Description of the task: Copy all lines of the listing that include the string "modulus".

The records:
DFT-PBEsol gives GdNiAs [P63/mmc] (on the lattice of LaNiAs) (remark: without LO-TO splitting) an ω_max(Γ) of 229 cm⁻¹.
hybrid DFT (HSE06) predicts that trigonal CdZn5S4Se2 [No. 156] has a conduction-band effective mass of 0.17 m_0.
WC gives NaHSe [C2] a conduction-band effective mass of 0.34 m_0.
N12 predicts that monoclinic Lu2ScCo3C6 [No. 5] has an E_f of -0.3 eV atom⁻¹.
HSE03+SOC gives rhombohedral Ga2Al3P3Sb2 [No. 160] (same cell size and shape as Ga2Al3P3As2) (remark: doubtful: the gap is so narrow that the bands may be crossed or inverted) a calculated minimum direct band gap of 0.405 eV.
DFT-PBEsol predicts that tetragonal Ru2Cu3 [No. 139] has a DOS near E_F (about ±0.2 eV) of 1.014 states/eV per atom, a Voigt–Reuss–Hill shear modulus of 62.14 GPa, an isotropic Young's modulus in the Voigt–Reuss–Hill (VRH) scheme of 170.8 GPa, an elastic constant C11 of 283.4 GPa, an elastic constant C12 of 235.7 GPa and an elastic constant C13 of 190.1 GPa.
DFT (LDA) predicts that cubic Ru4AlSn3 [No. 229] (remark: doubtful: it includes the strain energy of another functional's geometry) has a ΔE_mix vs. Pm-3m RuAl and Pm-3m RuSn of -0.602 meV/atom.
DFT (r2SCAN) gives La4Al3GaO12 [P-1] (remark: without LO-TO splitting) an ω_max(Γ) of 758 cm⁻¹.
hybrid DFT (HSE06) predicts that Cd4ZnS4Se [R3m] (+2.4% biaxial strain in the (0001) plane) has a calculated minimum direct band gap of 1.980 eV.
DFT (r2SCAN) gives tetragonal CoIn2 [No. 140] (remark: doubtful) a minimum optical phonon frequency ω_min at the Γ point (imaginary modes negative) of 25.73 cm⁻¹.
PBEsol+U predicts that orthorhombic TaSbV2O10 [No. 38] has a minimum optical phonon frequency ω_min at the Γ point (imaginary modes negative) of 35.38 cm⁻¹, an average high-frequency dielectric constant of 5.050 and a direction-averaged n(0) of 2.247.
hybrid DFT (HSE06) gives tetragonal HfO2 (uniaxially strained by +2% along [110], zero transverse strain) a calculated E_gap of 6.2 eV. As measured, unstrained HfO2 (amorphous) has a band gap of 5.7 eV (electron energy loss spectroscopy).
PET-MAD-S 1.6 (machine-learned potential) gives orthorhombic YRhC2 [No. 38] a volume per atom of 13 Å³ per atom.
PET-MAD-S 1.6+D3(BJ) (machine-learned potential) gives tetragonal Bi2OS2 [No. 129] (+3% (001) biaxial strain) a volume per atom of 22 Å³ per atom.
rVV10 predicts that Mo2ReSSe5 [Cm] has an E_f of -0.5 eV atom⁻¹.
DFT (LDA) gives orthorhombic K4SiGeSb4 [No. 23] (remark: doubtful: the gap is so narrow that the bands may be inverted) a hole effective mass (harmonic mean over directions) of 0.398 m_0.
SG4 predicts that orthorhombic Hf2AlSi2 [No. 71] (-1.6% (010) biaxial strain) has a DOS near E_F (about ±0.2 eV) of 0.390 states/eV per atom, a strain-induced change in total energy of 7.438 meV/atom and an avg. in-plane stress (+ = tension) of -4.482 GPa.
DFT (r2SCAN) gives RuB [P-6m2] (+1.2% biaxial strain in the (11-20) plane) a unit-cell edge length a of 2.877 Å, a c lattice constant of 2.879 Å, a density ρ of 9.088 g/cm³, a ⟨d_NN⟩ of 2.189 Å, a shortest Ru–neighbor distance in the first coordination shell of 2.189 Å and a maximum first-shell bond length around ruthenium of 2.200 Å. When unstrained RuB (P-6m2) is measured, a = 2.851, c = 2.855 Å (experimental value quoted from the source's ref. 10).
hybrid DFT (HSE06) predicts that orthorhombic In3SbSe2 [No. 69] has a volume per atom of 26 Å³ per atom.
PET-OMat-S (machine-learned potential) gives rhombohedral Na2SrPbCl6 [No. 146] a minimum optical phonon frequency ω_min at the Γ point (imaginary modes negative) of 64.35 cm⁻¹.
HSEsol gives monoclinic ordered BaIn0.5Al1.5 [No. 8] a volume per atom of 27 Å³ per atom.
DFT-PBEsol gives rhombohedral MgCdZnS3 [No. 160] (+1% strain applied along the [11-20] axis) a strain-induced change in total energy of 0.396 meV/atom and a uniaxial stress σ (positive in tension) of 0.572 GPa.
DFT-PBEsol gives hexagonal MoCoSi [No. 189] (remark: without LO-TO splitting) an ω_max(Γ) of 432 cm⁻¹.
DFT (r2SCAN) predicts that Al3B2As5 [Imm2] has a minimum optical phonon frequency ω_min at the Γ point (imaginary modes negative) of 82.61 cm⁻¹.
hybrid DFT (HSE06) predicts that tetragonal Fe3Co4Ge [No. 123] (remark: without LO-TO splitting) has an ω_max(Γ) of 295 cm⁻¹.
r2SCAN+SOC predicts that monoclinic Cu2ZnSnSeTe3 [No. 8] ((001) in-plane biaxial strain of +3%, no out-of-plane cell relaxation) has a DOS near E_F (about ±0.2 eV) of 0.064 states/eV per atom.
r2SCAN+SOC gives monoclinic BaCu2Sn2 [No. 12] a volume per atom of 24 Å³ per atom.
HISS predicts that orthorhombic TaNbFe [No. 74] has a volume per atom of 15 Å³ per atom.
hybrid DFT (HSE06) predicts that cubic Zr6PtIn [No. 200] has a bulk modulus B_0 of 115 GPa.
DFT-PBEsol gives trigonal ordered In0.5Ga0.5N [No. 156] (at 1.5 gigapascals) a calculated E_gap of 0.3 eV. As measured, In0.5Ga0.5N (alloy, wurtzite, P63mc) has a band gap of 1.75 eV (film, 295 K, optical absorption).
DFT (r2SCAN) gives tetragonal NaBaAgGeSe4 [No. 82] a volume per atom of 28 Å³ per atom.
hybrid DFT (HSE06) gives Zr2TiSn [P4/mmm] a DOS near E_F (about ±0.4 eV) of 0.902 states/eV per atom and a Γ-point frequency of the computational cell's topmost phonon branch of 215.1 cm⁻¹.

Simulation summary

With GFN1-xTB (tight binding), we obtain for C6 Si5 Zr1 [#156] a volume per atom of 12.2 Å^3/atom.
With GGA-PBEsol, we obtain for Ge2 Ti1 Zr1 [#59] a volume per atom of 17.2 Å^3/atom.
With SevenNet-l3i5 (machine-learned potential), we obtain for Pd3Ag3Sn2 [Pmm2] a volume per atom of 17.7 Å^3/atom.
With PET-MAD-S 1.6 (machine-learned potential), we obtain for B1 In2 Sb3 [#44] (uniaxially strained by -2.4% along [001]) a volume per atom of 28.0 Å^3/atom.
Calculations on As1 Br2 Cs1 Sn2 [#187] with SevenNet-l3i5 (machine-learned potential) yield a volume per atom of 35.5 Å^3/atom.
With MACE-MPA-0 (machine-learned potential), we obtain for AlB2-type scandium diboride (uniaxially strained by -1.5% along [1-100]) a volume per atom of 9.9 Å^3/atom. In experiments on unstrained ScB2 (P6/mmm), the volume is 10.08 Å³/atom (diffraction).
With GGA-PBE, we obtain for C4 Si2 Ta3 Ti3 [#156] (+0.8% biaxial strain parallel to (0001)) a volume per atom of 12.7 Å^3/atom.
Calculations on B1 In1 P2 [#115] with revTPSS yield a volume per atom of 17.8 Å^3/atom.
Calculations on GaSb [I-4m2] with PET-MAD-S 1.6 (machine-learned potential) yield a volume per atom of 23.4 Å^3/atom.
Calculations on Ni1 Pt1 Si4 Ti2 [#6] (-0.5% biaxial strain parallel to (010)) with GGA-PBE yield a volume per atom of 14.5 Å^3/atom.
With CHGNet 0.3.0 (machine-learned potential), we obtain for cubic gallium nitride (+1.2% biaxial strain parallel to (001)) a volume per atom of 11.7 Å^3/atom. Experiment gives unstrained GaN (P63mc) a volume of 11.52 Å³/atom (diffraction).
With PET-MAD-S 1.6 (machine-learned potential), we obtain for BaSrHfSnO6 [P42/mmc] (-3% biaxial strain in the (001) plane) a volume per atom of 13.4 Å^3/atom.
With GGA-PBEsol, we obtain for CO2 [C2] (-3% biaxial strain in the (001) plane) a volume per atom of 8.9 Å^3/atom. Measurements on unstrained CO2 (Pa-3) find a volume of 14.82 Å³/atom (150 K, diffraction).
With GGA-PBEsol, we obtain for Fe (iron) [#139] (uniaxially strained by +2.4% along [001]) a volume per atom of 10.4 Å^3/atom. Experiment gives unstrained Fe (Im-3m) a volume of 11.73 Å³/atom (diffraction).
Calculations on Eu1 Ga2 S2 Se2 [#6] (-1.5% biaxial strain parallel to (001)) with GGA-PBE yield a volume per atom of 24.7 Å^3/atom.
Calculations on Au1 Th1 [#63] with MACE-MPA-0 (machine-learned potential) yield a volume per atom of 26.4 Å^3/atom.
With MACE-MPA-0+D3(BJ) (machine-learned potential), we obtain for ZnO (zinc oxide) [#194] a volume per atom of 13.8 Å^3/atom. In the lab, ZnO (P63mc) shows a volume of 11.80 Å³/atom (diffraction).
Calculations on Bi2SbTe3 [P-3m1] (-1.6% biaxial strain in the (0001) plane) with r²SCAN yield a volume per atom of 32.7 Å^3/atom.
With MACE-MPA-0 (machine-learned potential), we obtain for AgAl3 [Pm-3m] a volume per atom of 16.7 Å^3/atom.
With r²SCAN+D3(BJ), we obtain for Mo4Se5S3 [Cm] (-0.5% uniaxial strain along [010]) a volume per atom of 19.5 Å^3/atom.
With GGA-PBE, we obtain for ideal beta-cristobalite silica a volume per atom of 17.3 Å^3/atom. Experimentally, it has a volume of 15.04 Å³/atom (diffraction).
With PET-MAD-S 1.6 (machine-learned potential), we obtain for Ni2GeSi [Pmn21] (+1.5% biaxial strain in the (001) plane) a volume per atom of 12.7 Å^3/atom.
Calculations on Al2 P1 Sb1 [#123] (under an applied pressure of 3 GPa) with GGA-PBE yield a volume per atom of 19.6 Å^3/atom.
Calculations on Au1 In4 [#139] with GGA-PBE yield a volume per atom of 25.1 Å^3/atom.
With PBE+D3, we obtain for Pb1 Te2 Zn1 [#156] a volume per atom of 36.1 Å^3/atom.
Calculations on MgCdCu2O4 [P4mm] (at 2.5 GPa) with rev-vdW-DF2 yield a volume per atom of 12.3 Å^3/atom.
With PET-MAD-S 1.6 (machine-learned potential), we obtain for As1 In2 Sb1 [#156] a volume per atom of 31.6 Å^3/atom.
Calculations on Ni2AsBr [P-4m2] (+2.4% uniaxial strain along [100]) with WC yield a volume per atom of 18.0 Å^3/atom.
Calculations on Ba2 Ge3 O12 Zr2 [#148] with rigid-ion Morse (force field) yield a volume per atom of 12.5 Å^3/atom.
Calculations on fcc indium with PET-OMat-S (machine-learned potential) yield a volume per atom of 27.5 Å^3/atom. In the lab, In (I4/mmm) shows a volume of 26.14 Å³/atom (diffraction).
Calculations on N2 O1 Ti2 [#9] (-3.6% biaxial strain parallel to (001)) with GGA-PBE yield a volume per atom of 10.2 Å^3/atom.
With PET-MAD-S 1.6 (machine-learned potential), we obtain for wurtzite magnesium telluride (-1.5% biaxial strain parallel to (10-10)) a volume per atom of 33.3 Å^3/atom. Experiment gives unstrained MgTe (P63mc) a volume of 32.42 Å³/atom (diffraction).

Response to the task:
DFT-PBEsol predicts that tetragonal Ru2Cu3 [No. 139] has a DOS near E_F (about ±0.2 eV) of 1.014 states/eV per atom, a Voigt–Reuss–Hill shear modulus of 62.14 GPa, an isotropic Young's modulus in the Voigt–Reuss–Hill (VRH) scheme of 170.8 GPa, an elastic constant C11 of 283.4 GPa, an elastic constant C12 of 235.7 GPa and an elastic constant C13 of 190.1 GPa.
hybrid DFT (HSE06) predicts that cubic Zr6PtIn [No. 200] has a bulk modulus B_0 of 115 GPa.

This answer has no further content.